Right, but that isn't actual ambiguity of the predicate, just laxness in
its truth conditions. If we wanted using {lVi} to give more information,
it would have to be by claiming or denying bevri for some subbunches of
ko'a and/or ko'e. I don't see any possibilities which would do anything
useful and sensible.

> >> She could have said: ".ei no roi ku su'o da poi cinfo zo'u do klama lo
> >> jibni be da".
> >
> > With that being clearer just because it would be perverse to
> > existentially quantify over a singleton set, indicating that the
> > intended domain probably has multiple things which cinfo?
> 
> Right.
> 
> > But they could
> > just as well be multiple kinds of lion rather than individual lions?
> 
> Yes, but that would still be enough to forbid Moople from getting
> close to any kind of lion, even if he accepted the existence of kinds
> for a minute.
> 
> > I think she ought to be able to be even clearer.
> 
> She should say "su'o do" and "su'o jibni" for extra safety.
> 
> >> (I first wrote "ko" instead of "do", but that suggests the scope of
> >> the imperative is within the scope of "no roi", which seems wrong.
> >
> > Hmm... I'd have thought that the imperativeness of {ko}, like the
> > questioniness of {ma} and perhaps the constancy of {lo}, beats ordinary
> > quantifiers.

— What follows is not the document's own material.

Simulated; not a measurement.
{"formula": "RbNdO2", "space_group": "R-3m", "property": "lattice thermal conductivity", "of": {"temperature_K": 300}, "method": {"name": "the phonons' Boltzmann equation with three-phonon, four-phonon and isotope scattering, and wave-like tunnelling between branches, on forces from r²SCAN", "program": "Our DFT code, phono3py 4.13 and FourPhonon 1.3, with our own scripts for the force constants", "known_error": "In our test of r²SCAN near 300 K on 44 crystals that are bonded in three dimensions, it lay typically 13% above single crystals' measured values and 50% above polycrystals', and one in ten was off by a factor of 2."}, "notes": ["The conductivity is a mean over directions, for the perfect lattice as it is at 0 K, whether or not that survives to this temperature.", "The force constants were fitted to the forces in 108 randomly displaced supercells, with Born charges found by perturbation theory in our DFT code with r²SCAN.", "The strongest bonds set the cubic forces' share, which says little of a loosely held atom.", "The carriers' medians are weighted by the heat that each mode carries, and that of the free path needn't be the product of the other two. These medians follow whichever modes still carry the heat, so more scattering can raise them.", "The carriers' speed along a direction is only its part that way, and the figures that name no direction are of the mean.", "Branches are counted from the lowest at each wavevector.", "The phonons' mesh has 3,969 wavevectors, and a listed mode's share of the heat is that of all its equivalent wavevectors together. The modes nearest Γ also stand for the longer waves that the mesh misses, so their shares, and those of the lowest frequencies, depend on the mesh.", "Tunnelling between branches is in the conductivity, and is left out of the shares of the heat and of the medians.", "The grains' walls are taken to scatter every phonon. The values by axis within one grain have the bulk crystal's tunnelling.", "The 4f levels of Nd, which scatter phonons and hold heat in a real crystal, are left out.", "Wavevectors q are in the reciprocal axes of the conventional cell.", "Our tests of these vibrations against measurement had no crystal with a partly filled 4f shell in the core.", "The remaining notes are on the crystal's structure and ground state.", "Nd is calculated as trivalent, with its 4f electrons held in the core, so their moment and levels are left out. Its PAW file is pslibrary's, regenerated with an added f projector that was set by agreement with VASP.", "The gap in r²SCAN is usually too narrow, but the 4f levels that are left out, above all Pr's and Tb's, can really lie inside a wide gap, and make the real one narrower still."], "values": {"conductivity_W_per_m_K": 5.6, "conductivity_by_axis_W_per_m_K": {"a": 6.9, "b": 6.9, "c": 3.0}, "isotopically_pure_conductivity_W_per_m_K": 5.7, "conductivity_in_100_nm_grains_W_per_m_K": 4.4, "conductivity_by_axis_within_one_100_nm_grain_W_per_m_K": {"a": 5.5, "b": 5.5, "c": 2.2}, "frequency_below_which_heat_is_carried_in_100_nm_grains_cm-1": {"50%": 90, "90%": 180}, "percent_of_heat_by_the_lowest_three_branches_in_100_nm_grains": 47, "lattice_thermal_diffusivity_mm2_per_s": 2.9, "isochoric_heat_capacity_MJ_per_m3_K": 1.96, "heat_carriers": {"median_free_path_nm": 14, "median_speed_km_per_s": 2.5, "median_lifetime_ps": 7.2, "percent_of_heat_capacity_that_carries_half_the_heat": 4.4}, "heat_carriers_along_the_best_direction": {"median_speed_km_per_s": 2.0, "median_lifetime_ps": 6.7, "percent_of_heat_capacity_that_carries_half_the_heat": 2.9}, "heat_carriers_along_the_worst_direction": {"median_speed_km_per_s": 1.5, "median_lifetime_ps": 10, "percent_of_heat_capacity_that_carries_half_the_heat": 0.74}, "frequency_below_which_heat_is_carried_cm-1": {"50%": 82, "90%": 165}, "percent_of_heat_by_frequency_cm-1": {"0 to 50": 28, "50 to 100": 38, "100 to 150": 22, "150 to 200": 6, "200 to 250": 0, "250 to 300": 3, "over 300": 3}, "percent_of_heat_by_branch": {"1": 12, "2": 23, "3": 18, "4": 12, "5": 20, "6": 8, "7 to 12": 7}, "modes_that_carry_the_most_heat": [{"branch": 3, "at": "q = (1/21, 0, 0)", "equivalent_wavevectors": 6, "frequency_cm-1": 27, "speed_km_per_s": 5.2, "lifetime_ps": 51, "percent_of_heat": 3.6}, {"branch": 2, "at": "q = (1/21, 0, 0)", "equivalent_wavevectors": 6, "frequency_cm-1": 16, "speed_km_per_s": 3.1, "lifetime_ps": 91, "percent_of_heat": 2.4}, {"branch": 1, "at": "q = (1/21, 0, 1/3)", "equivalent_wavevectors": 6, "frequency_cm-1": 20, "speed_km_per_s": 2.7, "lifetime_ps": 86, "percent_of_heat": 1.6}, {"branch": 2, "at": "q = (1/21, 0, 1/3)", "equivalent_wavevectors": 6, "frequency_cm-1": 23, "speed_km_per_s": 3.0, "lifetime_ps": 50, "percent_of_heat": 1.1}, {"branch": 2, "at": "q = (0, 1/21, 1/3)", "equivalent_wavevectors": 6, "frequency_cm-1": 23, "speed_km_per_s": 3.0, "lifetime_ps": 46, "percent_of_heat": 1.1}, {"branch": 3, "at": "q = (0, 1/21, 1/3)", "equivalent_wavevectors": 6, "frequency_cm-1": 33, "speed_km_per_s": 4.3, "lifetime_ps": 20, "percent_of_heat": 1.0}, {"branch": 1, "at": "q = (1/21, 0, 0)", "equivalent_wavevectors": 6, "frequency_cm-1": 11, "speed_km_per_s": 2.2, "lifetime_ps": 71, "percent_of_heat": 0.9}, {"branch": 3, "at": "q = (1/21, 1/21, 1/3)", "equivalent_wavevectors": 12, "frequency_cm-1": 48, "speed_km_per_s": 4.2, "lifetime_ps": 12, "percent_of_heat": 0.8}], "heat_capacity_weighted_anharmonic_linewidth_percent_of_frequency": 2.5, "cubic_forces_at_classical_thermal_displacements_percent_of_harmonic": 20, "four_phonon_percent_of_heat_carrying_phonons_scattering": 14, "tunnelling_percent_of_conductivity": 3}, "structure": {"cell": {"a": 3.647, "c": 19.679}, "sites": [["Rb", "3a", 0, 0, 0], ["Nd", "3b", 0, 0, 0.5], ["O", "6c", 0, 0, 0.2275]], "relaxed_in": "r²SCAN", "starting_structure": "a measured one from the Crystallography Open Database"}, "ground_state": {"method": "r²SCAN", "program": "our DFT code", "energy_above_hull_meV_per_atom": 0, "magnetic_order_without_4f_moments": "none"}, "notes_on_the_results": {"notes": ["The conductivity would be 20% higher without four-phonon scattering, and 4% lower in the relaxation-time approximation.", "Our own correction for the longest sound waves, which phono3py's mesh samples poorly, gives 6% of the conductivity.", "Tunnelling isn't calculated again for the mean values without four-phonon scattering, with one isotope of each element and in grains, but is held at 0.16 W/(m K).", "By the fitted force constants, the lowest optical mode at Γ is 66 cm⁻¹, moving the atoms mostly perpendicular to c, with 67% of its kinetic energy on Rb and 31% on Nd; and the lowest mode of the waves that double the cell, at q = (0, 0, 3/2), is 42 cm⁻¹, moving the atoms mostly perpendicular to c, with 87% of its kinetic energy on Nd and 13% on O.", "A separate calculation of its harmonic spectrum, by frozen waves, found no imaginary mode at its own wavevectors."]}, "run_times": {"this_property": ["Drawing of randomly displaced supercells: 1 s on 4 vCPUs (AMD EPYC).", "Our DFT code, r²SCAN single point, 110 runs: from 7 s (16 atoms, 2×2×2 k-mesh) to 29 s (32 atoms, 2×2×2 k-mesh) on 4 vCPUs (AMD EPYC), summing to 27 min.", "Our DFT code, r²SCAN single point, 2 runs (32 atoms, 18 k-points): 15 s each on 16 vCPUs (AMD EPYC).", "Our DFT code, r²SCAN DFPT permittivity and Born charges with their ground state (4 atoms, 196 k-points, 256-point k-mesh for the field's response in a reduced basis, 672-point k-mesh for the sum of the electric susceptibility): 1.9 min on 4 vCPUs (AMD EPYC).", "phono3py and FourPhonon, phonon Boltzmann transport with three-phonon scattering and randomly sampled four-phonon processes, after a fit of force constants to given forces (4 atoms, 3,969 three-phonon q-points): 3.2 min on 16 vCPUs (Intel Xeon).", "Together these used 2.9 vCPU-hours."]}}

Any reason to have it otherwise?
> 
> It just sounds wrong to me. Fortunately in the case of "ko", I can
> always replace it with ".ei ... do" and place ".ei" at the right
> level.

And {.ei} is affected by scope?

{.ei mi klama su'o zarci} -> I have to go to a market
{mi klama su'o zarci vau .ei} -> There's a market I have to go to
{su'o zarci mi .ei se klama} -> There's a market I have to go to
?

Sounds good, though I don't see immediately what the scope rules should
be (e.g. would it make a difference in the third sentence had I written
{su'o zarci .ei [...]}? How about {su'o zarci ku .ei [...]}? Or do these
in any case indicate that it's the market which should be coming to
me? And is there a subtle difference between the second and third
sentences?).

> >> In any case the moral of the story was that there are sound
> >> evolutionary reasons for the kind approach, since obviously we are all
> >> descended from Cless and he is the one that got the right meaning. :)
> >
> > Somehow this doesn't seem to be the moral I've taken. Maybe Moople had
> > a cousin with individuating parents?
> 
> But what language do they speak? Not English, because in English we
> can say "lions are dangerous, don't go near them".

Yes, but we mean something about individual lions when we say it
- namely that they tend to be dangerous.